What's the correct way to implement nested cross-validation in nilearn across both decoder and estimator parameters?

In nilearn, one can do cross-validation on parameters for the estimator by setting the param_grid function.

For instance, here’s a brief example trying different regularization parameters for the SVR regressor:

regressor = DecoderRegressor(
estimator = 'svr',
param_grid = {'C':[0.04,0.2,1]},
standardize= True,cv=cv_inner, scoring="r2")

If you want to do nested cross-validation, then you can wrap this within a train/test split like:

for train, test in cv.split(...):
    train_X = train.X
    train_Y = train.Y
    test_score = regressor.score(test_X,test_y)

This will help us to get an unbiased test estimate across the whole dataset while also not double-dipping when selecting the right parameter (I may need to add one extra fit at the end across the training and test data, with the best selected C, to get a final unbiased estimate).

DecoderRegressor is a wrapper for estimators, but DecoderRegressor itself has parameters that can be tested, for instance, screening_percentile.

These cannot be simply passed to param_grid to test, because param_grid values are passed on to the estimator itself and are not directly used by DecoderRegressor to implement through its own parameters.

To search hyperparameters for the DecoderRegressor, typically one can do something like this Haxby example: Nilearn: Statistical Analysis for NeuroImaging in Python — Machine learning for NeuroImaging

Applying that example to my pseudocode above might look like:


for train, test in cv.split(...):
    train_X = train.X
    train_Y = train.Y
        for sp in [1,10,100]:
            test_score = regressor.score(test_X,test_y)

My question is, how to integrate these two approaches so you’re not doing more cross-validation than necessary?

Now the above is optimizing over both C and screening_percentile, but not in a consistent manner.

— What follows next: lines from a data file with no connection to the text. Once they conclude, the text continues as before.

Calculated properties

[PBEsol] Al1 La2 Si1 in No. 38: theoretical bandgap = 0.00 eV
[r²SCAN] Pb1 S2 Sn1, film with its surfaces parallel to the (10-10) planes, about 8 Å thick ({211} on the underlying cubic axes), with Hg for the outermost Pb: electron affinity (EA) = 4.20 eV
[rev-vdW-DF2] Ga1 Mg2 Pt1 Sr1 in No. 107: theoretical bandgap = 0.00 eV
[HSE06] Heusler ZrPd2In, (110)-oriented surface, 6.9 Å film: theoretical bandgap = 0.00 eV; vs lab value: bulk ZrPd2In (Heusler, Fm-3m): band gap 0 eV (a metal, no gap)
[GW (G₀W₀@HSE06)] Cd3 S4 Zn1 in No. 8: theoretical bandgap = 2.53 eV
[PBEsol] Cd3 Mg3 S2 Se4 in No. 156, Sb on the Cd site (Sb_Cd) (next to 3 S and 1 Se), 1 in 12 (remark: doubtful: the moment doesn't fit the electron count, so bands are partly filled on this k-mesh): net spin magnetic moment per cell = 0.778 μ_B, highest spin magnetic moment among all atomic sites = 0.246 μ_B
[PBEsol] CaZnSi2N4 in I-4: G_H = 74.71 GPa, Hill-averaged Young's modulus = 194.2 GPa, C11 = 314.2 GPa, C12 = 99.73 GPa, C13 = 143.0 GPa, C33 = 151.8 GPa
[PBEsol] Ag1 Co1 Hf4 in No. 123, (110)-oriented surface, 6.7 Å film: D(E) averaged from about 0.2 eV below to about 0.2 eV above E_F = 1.167 states/eV per atom, highest spin magnetic moment among all atomic sites = 0.000 μ_B
[r²SCAN] Ag5 Ni3 Pt1 in No. 44: atomic volume = 14.9 Å^3/atom
[HSEsol] Li2TeF6 in P-31m, (10-11) surface, 9.6 Å film (remark: doubtful: it includes the strain energy of another functional's geometry): E_surf = 0.19 J m⁻²
[HSE06] tetragonal CaWO4, (101)-oriented surface, 9.5 Å film: E_surf = 0.56 J m⁻²
[SOGGA] Ga1 Ni6 Ta1 in No. 187, neutral Ni vacancy (V_Ni) (site 2 of 2), 24-atom cell: D(E) averaged from about 0.4 eV below to about 0.4 eV above E_F = 0.633 states/eV per atom
[PET-OMAD-S+D3(BJ) (machine-learned potential)] Cu2 Mg1 S1 Si1 Te3 in No. 8: G_H = 20.56 GPa, Hill-averaged Young's modulus = 55.65 GPa, isotropic Poisson ratio (VRH) = 0.353, isotropic aggregate V_P = 4.182 km s⁻¹, S-wave velocity of the polycrystalline material = 1.991 km s⁻¹, Debye temperature from elastic constants = 231.8 K
[WC] LiTaCoGa in F-43m (remark: doubtful: it includes the strain energy of another functional's geometry): formation energy from the elements = -0.32 eV/atom
[HSE06] Ga1 In1 Sb2 in No. 26, (110)-oriented surface, 11.6 Å film: theoretical bandgap = 1.10 eV; vs lab value: bulk Ga0.5In0.5Sb (alloy, F-43m): band gap 0.43 eV
[r2SCAN+rVV10] Ni1 Sn2 in No. 62, (010)-oriented surface, 6.0 Å film: electron work function = 4.32 eV
[vdW-DF2] Ba3 Mn1 Nb2 O9 in No. 164, neutral O vacancy (V_O) (next to 2 Nb), 30-atom cell, from the pure elements (remark: doubtful: it includes the strain energy of another functional's geometry): E_form = 6.37 eV
[vdW-DF2] Co1 Ni2 Pd1 in No. 123, (110)-oriented surface, 5.4 Å film: magnetic moment = 0.87 μB/atom
[TASK] P1 Se3 Sn1 in No. 14: theoretical widest DOS gap near the Fermi level E_F = 2.510 eV, theoretical energy of the lowest unoccupied state relative to the highest occupied state = 2.510 eV; vs lab value: band gap 1.73 eV (single crystal)
[r2SCAN+SOC] Co3 Ge2 Sr1 in No. 191, Al on the Ge site (Al_Ge), 1 in 12: D(E) averaged from about 0.4 eV below to about 0.4 eV above E_F = 0.814 states/eV per atom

The regressor object as defined above would include the search over three different values of C, and if passed through the above loop, is also trying three different values of sp.

But I’m not treating them entirely consistently. I’m getting a new test_score on the test data for each sp. In contrast, what’s happening to C is ‘under the hood’ so to speak, but it doesn’t use the outer loop test group to estimate its value. Rather, if I understand DecoderRegressor correctly, there’s an inner train/test split that is being used to split different values. screening_percentile_range should be treated the same way, but I don’t know how to do that without adding a third level of train/test split. So there are inconsistent approaches for C and for sp, but both can’t be right.

Or possibly my understanding of what’s going on inside DecoderRegressor is wrong. If it iterates through different values of param_grid, and within each, fits across the entire set, then perhaps treatment of screening_percentile and C are equivalent. But I don’t think that’s right because there’s some CV inside DecoderRegressor as well.

Anything I’m missing here, and if what I’ve done above is not correct, what is the correct way to do this?

Thx for raising the point.
The solution to your concern would be to rely on a Pipeline object (from sklearn.pipeline), and tunr the k parameter of anova-based feature selection.
The problem is that the current implementation of the Decoder does not support that. This is a bug imho.
Can you open an issue ? Thx,

I’ve just seen #2883 thx

Hi bthirion,

I reported #2883 narrowly as a problem with the documentation. But as I said in passing in #2883, as well as above, it would be helpful to be able to compare regressors and DecoderRegressor parameters as well as parameters via param_grid itself.

Should I open another issue as a feature request, or as a second bug?

Another solution might be just to avoid the Decoder object altogether, and access sklearn estimators directly.

Does nilearn have any accessible method that will do the pre-processing that the Decoder object does (e.g., transform from nifti into an array; standardize; feature selection) but then just return the raw data so that I could put it in an sklearn function myself?

Yes, you can always use a NiftiMasker to obtain your data, then run sklearn’s objects and nested cross-val “manually”. This was how it was done before we introduced the Decoder object.

No need. We have identified the problem I think.